In Review

What’s on this weekend? From The Last Black Man in San Francisco to Little Baby Jesus

Your guide to what’s worth seeing and reading this weekend

The Week’s best film, TV, book and live show on this weekend, with excerpts from the top reviews.

TELEVISION: Seven Worlds, One Planet

Tilly Pearce for Metro

“Seven Worlds is cinematic in its scale, and it’s something that even the biggest blockbuster movie cannot replicate with effects and CGI. It’s almost a shame that it’s confined to TV screens, rather than placed in movie theatres. With the help of drones, underwater cameras and the ability to integrate teams into the heart of flocks and species, Seven Worlds holds moments within the animal kingdom that makes this a wonderful, and oftentimes heartbreaking, watch.”

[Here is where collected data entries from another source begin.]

Computed values

According to ωB97M-V/SMD//B3LYP-D4 with 12 explicit outer waters, the aqueous equilibrium [Ce(H2O)9]⁴⁺ + C4H4O6²⁻ ⇌ [Ce(C4H4O6)(H2O)6]²⁺ + 3 H2O (ligand, in any protonation state: L-tartrate) (remark: this method missed its lab check; the method's mean absolute error on like measurements is 1.8 log units) has a log10 K$_{assoc}$ at T = 25 °C of 9.7 and a ΔG° of reaction at 25 °C of -55.3 kJ/mol.

At the PBEsol level, interstitial beryllium ($\mathrm{Be_{i}}$) diffusion in bixbyite indium(III) oxide (path: the lowest for long-range travel, charge +2) (remark: a rival form or path lies close; not checked against measurements) shows a migration volume ΔV$_m$ = ∂E$_m$/∂P of -5.6 Å^3, a biaxial strain sensitivity of the activation energy for migration, (001) plane, tension positive, signed minimum over orientations of -29 meV/%, a dE_m/dε for in-plane biaxial strain, (001) plane (ε > 0 in tension, max. over orientations) of 117 meV/%, a minimum strain derivative of the migration barrier over orientations, uniaxial stress along [110] (tensile strain positive) of -37 meV/% and a (∂E$_m$/∂ε)_max over orientations, uniaxial stress along [110], tension positive of 115 meV/%.

At the ωB97M-V//ωB97X-D3(BJ) level, the gas-phase dissociation Ta(iPr)Cl4⁺ → Ta(iPr)Cl3 + Cl⁺ (remark: not checked against measurements) shows a fragmentation energy at 0 K of 8.31 eV.

According to RPBE, atomic F adsorbed on bare RuO2(110) (coverage 0.85 per nm²) (remark: the same calculation in r2SCAN+rVV10 missed its lab check; the slab's magnetism is unchecked) has an adsorption energy E$_{ads}$ (negative = exothermic) of -3.64 eV and an adsorption energy with respect to 1/2 F$_2$(g) of -2.66 eV.

At the PBE0-D3(BJ)/SMD//B3LYP-D4 with no outer waters level, the aqueous conversion of [RuOF3(OH)(H2O)] (distorted octahedral, singlet) to [RuOF3(OH)(H2O)] (octahedral, triplet) (remark: not checked against measurements) shows a standard free energy change ΔG° at 25 °C of 0.9 kJ/mol.

At the ωB97M-V/SMD//B3LYP-D4 level, the first intermediate in the aqueous cleavage of the Si-Ge bond of Si(GeH3)(OH)2-GeH3 (a cluster model of SiGe) by OH⁻ with N(CH3)4⁺ (3 further explicit waters, etchant at 1 mol/L, its parts already together, associative path; at this point: adduct) shows a Si–Ge(leaving group) Wiberg bond index of 0.64, an IAO-derived charge of the silicon center of 1.33 e and an IAO charge on the leaving Ge of -0.08 e.

According to rev-vdW-DF2, the (0001) surface of WAl5 (P6322) (outer planes as cut: Al2W/Al3/Al2W/Al3 at depths of 0.0/2.2/4.4/6.6 Å) (remark: not checked against measurements) has a WF of 4.44 eV.

At the r2SCAN level, an O atom (bonded to 2 In and 2 Zn; 2.41 Å from the defect) at interstitial H (charge -1; as H on metal; nearest metals Zn at 1.6 Å, Zn at 1.9 Å, Zn at 2.1 Å, Zn at 2.3 Å and Zn at 3.0 Å) in amorphous oxide with a metal composition of In:Ga:Zn = 2:1:3 (remark: such values missed their lab check; a learned potential made the glass; usually not the lowest form at this charge; the sign means little, as η is near 1) shows a NQCC C_Q for ¹⁷O of -3.08 MHz and a η (EFG) of 0.93.

According to harmonic transition-state theory on optB88-vdW//rev-vdW-DF2, HCl* + O* → OH* + Cl* on an Si-terminated tetragonal-phase MoSi$_2$(112) slab (remark: the same calculation in rev-vdW-DF2 missed its lab check on barriers; the surface itself rearranges) has a 200 °C forward rate constant per site at unit coverages, log10(k/s⁻¹) of 12.0, a 300 °C forward rate constant per site at unit coverages, log10(k/s⁻¹) of 11.8, a 400 °C forward rate constant per site at unit coverages, log10(k/s⁻¹) of 11.8 and a log10 of the backward rate constant in site⁻¹ s⁻¹ at 300 °C and unit coverages of -1.2.

According to LDA, orthorhombic antipolar Hf$_{0.5}$Zr$_{0.5}$O$_2$ (space group No. 61, Pbca) containing silicon on 3.12% of its cation sites (stress-free, Zr$_{16}$Hf$_{15}$SiO$_{64}$ SQS supercell, one configuration) (remark: not checked against measurements) has a ΔE vs. Pca2_1 of -2.0 meV per formula unit.

At the LAK on r2SCAN geometries level, a Zn atom (bonded to 5 O; 3.98 Å from the defect) at interstitial H (charge -1; as a hydroxyl; nearest metals Zn at 2.4 Å, Zn at 2.5 Å, Ga at 2.8 Å, Ga at 2.9 Å and Zn at 2.9 Å) in amorphous oxide with a metal composition of In:Ga:Zn = 1:3:6 (remark: such values missed their lab check; a learned potential made the glass; it may ionize in a larger cell; metals trap two of the electrons, and in HSE06 such forms are almost never as stable as charge +1) shows a ⁶⁷Zn quadrupolar coupling constant C_Q of -10.6 MHz.

According to scalar-relativistic r2SCAN, a two-atom system of uncharged P and Nb in free space (for the lowest-energy unrestricted determinant found) has a difference between the numbers of majority- and minority-spin electrons at 1.1 Å of 2, a difference between the numbers of majority- and minority-spin electrons at 1.3 Å of 4, a difference between the numbers of majority- and minority-spin electrons at 1.4 Å of 4, a difference between the numbers of majority- and minority-spin electrons at 1.5 Å of 2, a difference between the numbers of majority- and minority-spin electrons at 1.6 Å of 2 and a difference between the numbers of majority- and minority-spin electrons at 1.8 Å of 2.

At the transition-state theory with Eckart tunneling on PBE0-D3(BJ)//ωB97X-D3(BJ) level, SiH(CH$_3$)$_3$ + HCl → SiHCl(CH$_3$)$_2$ + CH$_4$ (gas-phase protonolysis) (remark: the same calculation in ωB97M-V missed its lab check on rates) shows a log10 of the high-pressure-limit rate constant (cm³ molecule⁻¹ s⁻¹) at 100 °C of -32.2, a log10 of the high-pressure-limit rate constant (cm³ molecule⁻¹ s⁻¹) at 200 °C of -28.1, a log10 of the high-pressure-limit rate constant (cm³ molecule⁻¹ s⁻¹) at 300 °C of -25.5 and a log10 of the high-pressure-limit rate constant (cm³ molecule⁻¹ s⁻¹) at 400 °C of -23.6.

At the LAK on r2SCAN geometries level, a Zn atom (bonded to 4 O; 3.94 Å from the defect) at an O vacancy holding one H (charge -1; as H on metal; the missing O was bonded to 2 In and 1 Ga; nearest metals Ga at 1.7 Å, In at 2.6 Å, Ga at 3.2 Å, Zn at 3.3 Å and In at 3.5 Å) in amorphous InGaZnO4 of low density (4.75 g/cm³) (remark: such values missed their lab check; a learned potential made the glass; it may ionize in a larger cell; metals trap two of the electrons, and in HSE06 such forms are almost never as stable as charge +1) shows a ⁶⁷Zn quadrupolar coupling constant C_Q of 29.5 MHz.

At the r2SCAN ΔSCF on r2SCAN+rVV10 geometries level, a Si atom (in Cl2HSi; bonded to H and 2 Cl, and to Ge of the surface) of reacted SiHCl3 (split into Cl2HSi (on Ge) and Cl (on Ge)) on clean Ge(100)-p(2×2) with buckled dimers (0.78 nm⁻² coverage) (remark: its lab check passed, but had no case like this; other products may be lower) shows a BE(Si 2p3/2) relative to E$_{vac}$ of the surface prior to adsorption (single-line experimental calibration) of 106.49 eV.

According to PBEsol ΔSCF on r2SCAN+rVV10 geometries, a surface Ru atom (bonded to 9 Ru, and to P of the adsorbate; 0.1 Å above the adsorbate-free surface's top heavy atom) beside intact adsorbed PH3 on clean Ru(0001) (0.99 nm⁻² coverage) (remark: its lab check passed, but had no case like this; at best metastable, as a reacted form is lower) has a BE(Ru 3d5/2) relative to the Fermi edge with single-line experimental calibration of 279.72 eV and a Ru 3d5/2 binding energy shift relative to the substrate peak of -0.28 eV.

Sunday 27 October on BBC One

MOVIE: The Last Black Man in San Francisco

Manohla Dargis in The New York Times

“The astonishing “Last Black Man in San Francisco” is about having little in a grab-what-you-can world. It’s the haunting, elegiac story of Jimmie Fails – playing a version of himself – a young man trying to hold onto a sense of home in San Francisco… Much depends on Jimmie, who waxes and wanes, sometimes rises and then falls in a city that – with this ravishing movie – he insistently stakes a claim on, one indelible image at a time.”

UK release 25 October

BOOK: My Penguin Year: Living with the Emperors - A Journey of Discovery by Lindsay McCrae

Chris Packham

“A dramatic saga forged by passion, honesty and a rare skill as a naturalist and film-maker… All his musings and observations combine to produce a compelling tale of the man, those extraordinary birds and that lonely place at the end of the earth. So turn off the heating, put on your gloves and head deep south into a frozen land of dreams and nightmares, all played out in the world of beautiful Emperors.”

Published 21 October

STAGE: Little Baby Jesus

Miriam Gillinson in The Guardian

“Here is a play that will be racing through you, making you laugh and think, long after you’ve left the theatre. The energy levels in Tristan Fynn-Aiduenu’s live-wire production are something else. Before the show begins, the actors chat cheekily with the audience. As the stories unfurl, that easy interaction remains. The actors make eyes at the audience, tease us, even sit on us. Everything they feel, we feel, too.”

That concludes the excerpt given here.